|
Starting slowly by laying out the repression of some theatrical people, it expands into new dimensions on the age-old theme of the indomitable will to be free. At the pulse of its performances, under a dense mood of menace, is the charismatic Ulrich Muehe, with a delicate and heartrending victimization role played by Martina Gedeck.
East Berlin at the time, still part of the long-failing system of Communism, was a dark world of Orwellian essence. Still behind the infamous Berlin Wall, the East German populace was controlled by Stasi, the paranoiac police state system. The film enters this world where 100,000 employees and 200,000 informers have orders to spy, pry and probe into everyone's most personal lives.
Individual thought is considered dangerous; forbidden and punishable. Capt. Gerd Wiesler (Muehe), a devoted Stasi officer, prides himself in ferreting out dissidents anywhere. Indeed, Wiesler, an instructor in sophisticated interrogation technique at Potsdam U., has his whole world in his work.
When he finishes his shift, he retires to his bleak apartment where he eats state-sponsored food, watches state-sponsored TV and sleeps with state-sponsored hookers.
Wiesler is focusing now on Georg Dreyman (Sebastian Koch), a playwright who seems much too happy. While happiness is not illegal, it is very suspicious. So Dreyman must, according to profile, be a subversive.

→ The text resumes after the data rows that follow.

First-principles data

r2SCAN+rVV10 run on monoclinic Hf₀.₅Zr₀.₅O₂, space group P21/c, with In on 12.5% and Nb on 12.5% of cation sites, unstressed, disorder represented by a single Hf₁₂Zr₁₂In₄Nb₄O₆₄ quasirandom cell (remark: not checked against measurements) finished: direction-averaged optical permittivity = 4.91
DFT-PBEsol run on polar orthorhombic (Pca21) Hf0.5Zr0.5O2 with Sr on 9.38% of the cation sites and compensating vacancies on 4.69% of the O sites, stress-free, one quasi-random Zr15Hf14Sr3O61 cell (remark: not checked against measurements) finished: direction-averaged optical permittivity = 5.09
DFT-PBEsol run on undoped tetragonal ZrO₂ (P42/nmc) with charge-uncompensated vacancies on 1.56% of O sites, clamping: polar-phase (111) plane at 0% biaxial strain, orientation: lowest in energy for this phase, cell: Zr₃₂O₆₃ (remark: not checked against measurements) finished: direction-averaged optical permittivity = 5.82
DFT-PBEsol run on tetragonal (P42/nmc) Hf0.5Zr0.5O2 with Al on 6.25% of the cation sites and compensating vacancies on 1.56% of the O sites, clamped to the polar phase's (001) plane at -3% biaxial strain, in its own lowest orientation, one quasi-random Hf15Zr15Al2O63 cell (remark: not checked against measurements; the tetragonal cell is distorted, and is tetragonal only on average) finished: direction-averaged optical permittivity = 5.19
DFT-PBEsol run on monoclinic (P21/c) ZrO2 with Y on 6.25% of the cation sites and Nb on 6.25% of the cation sites, stress-free, one quasi-random Zr28Y2Nb2O64 cell (remark: not checked against measurements) finished: direction-averaged optical permittivity = 5.36
DFT (r2SCAN) run on Er-doped, O-deficient tetragonal HfO₂ (P42/nmc) with Er on 18.8% of cation sites and compensating vacancies on 4.69% of O sites, unstressed, disorder represented by a single Hf₂₆Er₆O₆₁ quasirandom cell (remark: not checked against measurements; the tetragonal cell is distorted, and is tetragonal only on average; the cell is held, and may deform if free; nearer to cubic than to tetragonal) finished: direction-averaged optical permittivity = 4.57
DFT-PBEsol run on polar orthorhombic (Pca21) Hf0.5Zr0.5O2 with La on 3.12% of the cation sites, Y on 3.12% of the cation sites and compensating vacancies on 1.56% of the O sites, stress-free, one quasi-random Hf15Zr15LaYO63 cell (remark: not checked against measurements) finished: direction-averaged optical permittivity = 5.28
r2SCAN+rVV10 run on monoclinic HfO₂, space group P21/c, with Y on 6.25% and Ta on 6.25% of cation sites, unstressed, disorder represented by a single Hf₂₈Y₂Ta₂O₆₄ quasirandom cell (remark: not checked against measurements) finished: direction-averaged optical permittivity = 4.61
r2SCAN+rVV10 run on Sr-doped, O-deficient tetragonal ZrO₂ (P42/nmc) with Sr on 6.25% of cation sites and compensating vacancies on 3.12% of O sites, +2% biaxial strain relative to the polar phase's (111) plane, lowest-energy orientation for this phase, one Zr₃₀Sr₂O₆₂ SQS cell (remark: not checked against measurements; the tetragonal cell is distorted, and is tetragonal only on average) finished: direction-averaged optical permittivity = 4.92
hybrid DFT (HSE06) run on ZrO₂ in the monoclinic P21/c phase, Ta substituting on 12.5% of cation sites and N on 6.25% of anion sites, unstressed, disorder represented by a single Zr₂₈Ta₄O₆₀N₄ quasirandom cell (remark: not checked against measurements) finished: direction-averaged optical permittivity = 4.80
DFT (r2SCAN) run on Ga-doped, O-deficient tetragonal Hf₀.₅Zr₀.₅O₂ (P42/nmc) with Ga on 6.25% of cation sites and compensating vacancies on 1.56% of O sites, 0% biaxial strain relative to the polar phase's (111) plane, lowest-energy orientation for this phase, one Hf₁₅Zr₁₅Ga₂O₆₃ SQS cell (remark: not checked against measurements; the tetragonal cell is distorted, and is tetragonal only on average) finished: direction-averaged optical permittivity = 4.82
DFT (LDA) run on Sr-doped, O-deficient tetragonal Hf₀.₅Zr₀.₅O₂ (P42/nmc) with Sr on 3.12% of cation sites and compensating vacancies on 1.56% of O sites, -1% biaxial strain relative to the polar phase's (111) plane, lowest-energy orientation for this phase, one Zr₁₆Hf₁₅SrO₆₃ SQS cell (remark: not checked against measurements; the tetragonal cell is distorted, and is tetragonal only on average) finished: direction-averaged optical permittivity = 5.31
r2SCAN+rVV10 run on gallium and niobium co-doped tetragonal-phase ZrO₂ (P42/nmc), at 3.12% and 3.12% of cation sites, respectively, unstressed, disorder represented by a single Zr₃₀GaNbO₆₄ quasirandom cell (remark: not checked against measurements) finished: direction-averaged optical permittivity = 5.11
DFT (r2SCAN) run on tetragonal (P42/nmc) HfO2, clamped to the polar phase's (011) plane at +3% biaxial strain, in its own lowest orientation (remark: not checked against measurements; the tetragonal cell is distorted, and is tetragonal only on average) finished: direction-averaged optical permittivity = 4.65
DFT-PBEsol run on La–Sc co-doped polar o-phase Hf₀.₅Zr₀.₅O₂ (Pca2_1) with La on 6.25% and Sc on 6.25% of cation sites, compensated by vacancies on 3.12% of O sites, unstressed, disorder represented by a single Hf₁₄Zr₁₄La₂Sc₂O₆₂ quasirandom cell (remark: not checked against measurements; the polar phase is strongly distorted) finished: direction-averaged optical permittivity = 5.23
DFT-PBEsol run on monoclinic Hf₀.₅Zr₀.₅O₂, space group P21/c, with Al on 6.25% and Ta on 6.25% of cation sites, unstressed, disorder represented by a single Hf₁₄Zr₁₄Al₂Ta₂O₆₄ quasirandom cell (remark: not checked against measurements) finished: direction-averaged optical permittivity = 5.11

Wiesler then feels challenged to a personal mission of investigating this man. With the support of two loyal colleagues, he has Dreyman's apartment wired. At first, Dreyman appears to be as faithful to socialist ideals as Wiesler.
But an intrigue develops when, for one quirk in the surveillance, one of Wiesler's colleagues feels an erotic attraction to Dreyman's live-in girlfriend, stage actress Christa-Maria Sieland (Martina Gedeck). And, even more significantly, Wiesler is becoming fascinated and even sympathetic to Dreyman and Sieland.
Wiesler finds himself being drawn into their world so closely that his chief, Lt.-Col. Grubitz (Ulrich Tukur), is becoming suspicious of him.
After Dreyman's stage director colleague hangs himself, he writes an article on the high number of suicides in East Germany – exceeded only by that of Hungary – and smuggles it to the West German magazine Der Spiegel. Grubitz is now furious.
Framed in chilly hues throughout, shadowy in both spirit and image, the scheming and counter-scheming of conspirators and authorities float a cloud of dread and menace over the participants.
Darkly educational, the film probes the diabolical interrogation mentality of the secret police, methods which subtly elicit information by methods beyond the crudities of painful torture. For example, will a repetitive question to a guilty suspect bring forth inconsistent responses? No, quite the contrary, for a guilty person has memorized his lies. An innocent person, flustered, will keep changing his words.
As the police close in, the film becomes a masterpiece of depiction of authorities so insecure of their position that their victims become their masters.